More Hatred Towards Ben Stein
I just came across another example of remarkable "two minutes hate" directed at Ben Stein and his movie Expelled. This comes from someone apparently associated with the Encyclopaedia Britannica. It is a comment on Stein's post linking Darwinism to Imperialism. After repeated name calling, insults and attacks on Stein's logic, the writer hits you with a sledgehammer of a straw man argument:
By the time he’s through, every kook and monster who ever used the word “evolution” has become the satanic spawn of Charles Darwin.
Stein says or implies nothing of the kind, of course. Rather, by the time he is through, Stein concludes with striking humility:
Now, a few scientists are questioning Darwinism on many fronts. I wonder how long Darwinism’s life span will be. Marxism, another theory which, in true Victorian style, sought to explain everything, is dead everywhere but on university campuses and in the minds of psychotic dictators. Maybe Darwinism will be different. Maybe it will last. But it’s difficult to believe it will. Theories that presume to explain everything without much evidence rarely do. Theories that outlive their era of conception and cannot be verified rarely last unless they are faith based. And Darwinism has been such a painful, bloody chapter in the history of ideologies, maybe we would be better off without it as a dominant force.
Maybe we would have a new theory: We are just pitiful humans. Life is unimaginably complex. We are still trying to figure it out. We need every bit of input we can get. Let’s be humble about what we know and what we don’t know, and maybe in time, some answers will come.
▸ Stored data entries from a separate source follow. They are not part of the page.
At the DFT-LDA level, MgSnO2 (P4mm) shows an energy relative to the Imma order of 24.04 meV/atom.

Simulation summary

Task: estimate the r2SCAN+rVV10 result for K2NiI6 (P4/mnc, no. 128).
Answer: mean atomic volume 35.3 Å3/atom

Q: What does r2SCAN+rVV10 fit to orders give for rhombohedral CrI3?
A: The magnon bandwidth from energy mapping is 34 meV, the Curie–Weiss temperature ΘCW from exchange parameters fitted to magnetic orderings is 120 K and the spin-wave stiffness D from energy mapping is 80 meV Å².
In the lab, CrI3 (phase not stated) shows a Curie-Weiss temperature of 70 K (fit above about 80 K).

Q: What does r2SCAN give for KCN (Cc, no. 9)?
A: The mean atomic volume is 22.5 Å3/atom.

Q: What does r2SCAN+U give for MnMo2O6 (Pnnm, no. 58)?
A: The maximum on-site magnetic moment is 4.04 Bohr magnetons, the magnetic polarization J is 0.79 T and the lowest energy among non-FM spin configurations, referenced to FM is 3 meV per magnetic atom.

Q: What does r2SCAN+U give for NaNiOsO4 (P2/c, no. 13)?
A: The net magnetic moment μ is 0.00 μB/atom.

Task: estimate the r2SCAN result for La4Pt2Cd2As5 (R-3m, no. 166).
Answer: ΔEf -1.26 eV/atom

Task: estimate the r2SCAN+rVV10 result for HfZrI4 (Pmn21, no. 31).
Answer: mean atomic volume 31.8 Å3/atom

Q: What does r2SCAN give for NaCd2 (Fd-3m, no. 227)?
A: The mean atomic volume is 24.5 Å3/atom.

Q: What does PBE give for Tm2WOs3 (P63/mmc, no. 194) (ISPIN = 1) (remark: 4f levels left out)?
A: The calculated energy gap is 0.00 eV.

Q: What does HSE06 give for Ba3Cu2S2F4 (I4/mmm, no. 139)?
A: The calculated energy gap is 2.85 eV.

Q: What does r2SCAN+U give for MoOF2 (P2/m, no. 10)?
A: The maximum on-site magnetic moment is 0.97 Bohr magnetons, the magnetic polarization J is 0.00 T and the lowest energy among non-FM spin configurations, referenced to FM is -55 meV per magnetic atom.

Task: estimate the r2SCAN result for Rb2PtF6 (P-3m1, no. 164).
Answer: ΔEf -2.39 eV/atom

Task: estimate the r2SCAN+U result for Yb2Ni2O7 (Fd-3m, no. 227).
Answer: mean atomic volume 10.4 Å3/atom

Q: What does r2SCAN give for FeCoNi2 (P4/mmm)?
A: The crystal density is 8.87 g/cc, the formation energy ΔEcp relative to the most competing phases is 23 meV/atom, the cohesion energy is 4.78 eV/atom and the total DOS at the Fermi energy is 0.59 per eV per atom.

Q: What does HSE06 give for BaYCo2O5 (P4/nmm, no. 129)?
A: The maximum on-site magnetic moment is 2.83 Bohr magnetons, the magnetic polarization J is 0.10 T and the lowest energy among non-FM spin configurations, referenced to FM is -143 meV per magnetic atom.

Q: What does r2SCAN+U give for K2NiPdF6 (P4/mbm)?
A: The net magnetic moment μ is 0.00 μB/atom.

HSE06 gives the (010) surface of ZnTiO3 [Pna21] (5.1 Å film) a calculated band gap Eg of 4.55 eV. In experiments on bulk ZnTiO3 (R-3), the band gap is 3.1 eV.
PBE predicts that the (11-20) surface of AgCrS2 [R3m] (5.3 Å film) has a magnetic moment of 0.75 μB/atom.
PBE+D3(BJ) predicts that a (112̄0)-oriented SnSi₄C₃Ge₂ surface [P3m1] (3.5 Å slab) has an ionization energy of 4.99 eV.
MACE-MPA-0 (machine-learned potential) predicts that EuAg3Au2 [Cmmm] has a volume of 21.8 Å³ per atom.
Stillinger-Weber (force field) gives a (1 1 0)-oriented zinc-blende GaN surface [F4̄3m] (9.7 Å slab) a surface formation energy of 2.42 J m-2.
LDA gives sinoite (Si₂N₂O) a calculated width of the largest electronic gap close to EF of 4.954 eV and a calculated highest occupied to lowest unoccupied eigenvalue gap of 4.954 eV.
PBEsol predicts that a (1 0 0)-oriented Al₂NiNb surface [I4̄m2] (3.8 Å slab) (remark: doubtful) has an average DOS within approximately ±0.2 eV of the Fermi level of 0.604 states/eV per atom.
PBE gives the (10-10) surface of wurtzite SiGe [P63mc] (10.3 Å film, hydrogen-capped) an electron affinity of 3.58 eV.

Simulation summary

* α-quartz SiO2 (P3121), B substituting for Si, 16.7% B: PBE M_tot per cell 1 μB, maximum spin magnetic moment on a single atom 0.196 μB
* NiCO3 (R-3c), point defect N_{O}, dopant: N, 8.33%: PBE (remark: not the ground state) M_tot per cell 7 μB, maximum spin magnetic moment on a single atom 1.607 μB
* MgSiO3 (R32), point defect Ga_{Si}, on 1 of 8 sublattice sites: PBE M_tot per cell 0.999 μB, maximum spin magnetic moment on a single atom 0.116 μB
* LuScSi2O7 (C2), point defect Cl_{O} (site 4 of 4), on 1 of 21 sublattice sites: r2SCAN M_tot per cell 1 μB, maximum spin magnetic moment on a single atom 0.447 μB
* 8H-ZnS (P63mc), neutral Zn vacancy (site 3 of 4), 48-atom cell: PBE+D3(BJ) (remark: doubtful: the moment doesn't fit the electron count, so bands are partly filled on this k-mesh) M_tot per cell 0.874 μB, maximum spin magnetic moment on a single atom 0.168 μB
* Bi2InSbS2Te4, neutral point defect Bi_{Te} (site 4 of 4) in a sheet, 20-atom supercell: LAK M_tot per cell 1 μB, maximum spin magnetic moment on a single atom 0.280 μB
* ThMnSe3 (Cmcm), point defect P_{Se} (5-fold site), dopant: P, 16.7%: HSE06 (remark: not the ground state) M_tot per cell 7 μB, maximum spin magnetic moment on a single atom 4.228 μB
* Al4P3Sb (R3m), neutral point defect V_{Al} (site 4 of 4), 32-atom supercell: r2SCAN+rVV10 (remark: doubtful: the moment doesn't fit the electron count, so bands are partly filled on this k-mesh) M_tot per cell 1.222 μB, maximum spin magnetic moment on a single atom 0.273 μB
* Mg3H4O5 (P-3m1), Sb substituting for Mg (site 1 of 2), 1 in 12: PBEsol M_tot per cell 1 μB, maximum spin magnetic moment on a single atom 0.734 μB
* alpha-Si3N4, point defect C_{N} (site 4 of 4), on 1 of 16 sublattice sites: PBE (remark: doubtful) M_tot per cell 1 μB
* ScAlO3 (R3c), point defect Si_{Al}, on 1 of 8 sublattice sites: PBE M_tot per cell 0.999 μB, maximum spin magnetic moment on a single atom 0.162 μB
* WMo3S3Se5 (P3m1), point defect As_{Se} (site 3 of 5), dopant: As, 20%: PBE (remark: doubtful) M_tot per cell 0.432 μB, maximum spin magnetic moment on a single atom 0.260 μB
{"formula": "orthorhombic RbSrBr3", "sg": "Pnma, No. 62", "case": "(100)-oriented surface", "xc": "r2SCAN", "specific surface energy [J m⁻²]": 0.25}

It may be that Stein overstates his case. But Social Darwinism is a fact, and any thoughtful person should be open to grappling with the broader impact of Darwinism on the intellectual history of the world. David Brooks' observations are worth remembering:
And it occurred to me that while we postmoderns say we detest all-explaining narratives, in fact a newish grand narrative has crept upon us willy-nilly and is now all around. Once the Bible shaped all conversation, then Marx, then Freud, but today Darwin is everywhere.
. . .
Looking at contemporary America from here in Jerusalem and from the ancient past, it's clear we're not a postmodern society anymore. We have a grand narrative that explains behavior and gives shape to history. We have a central cosmology to embrace, argue with or unconsciously submit to.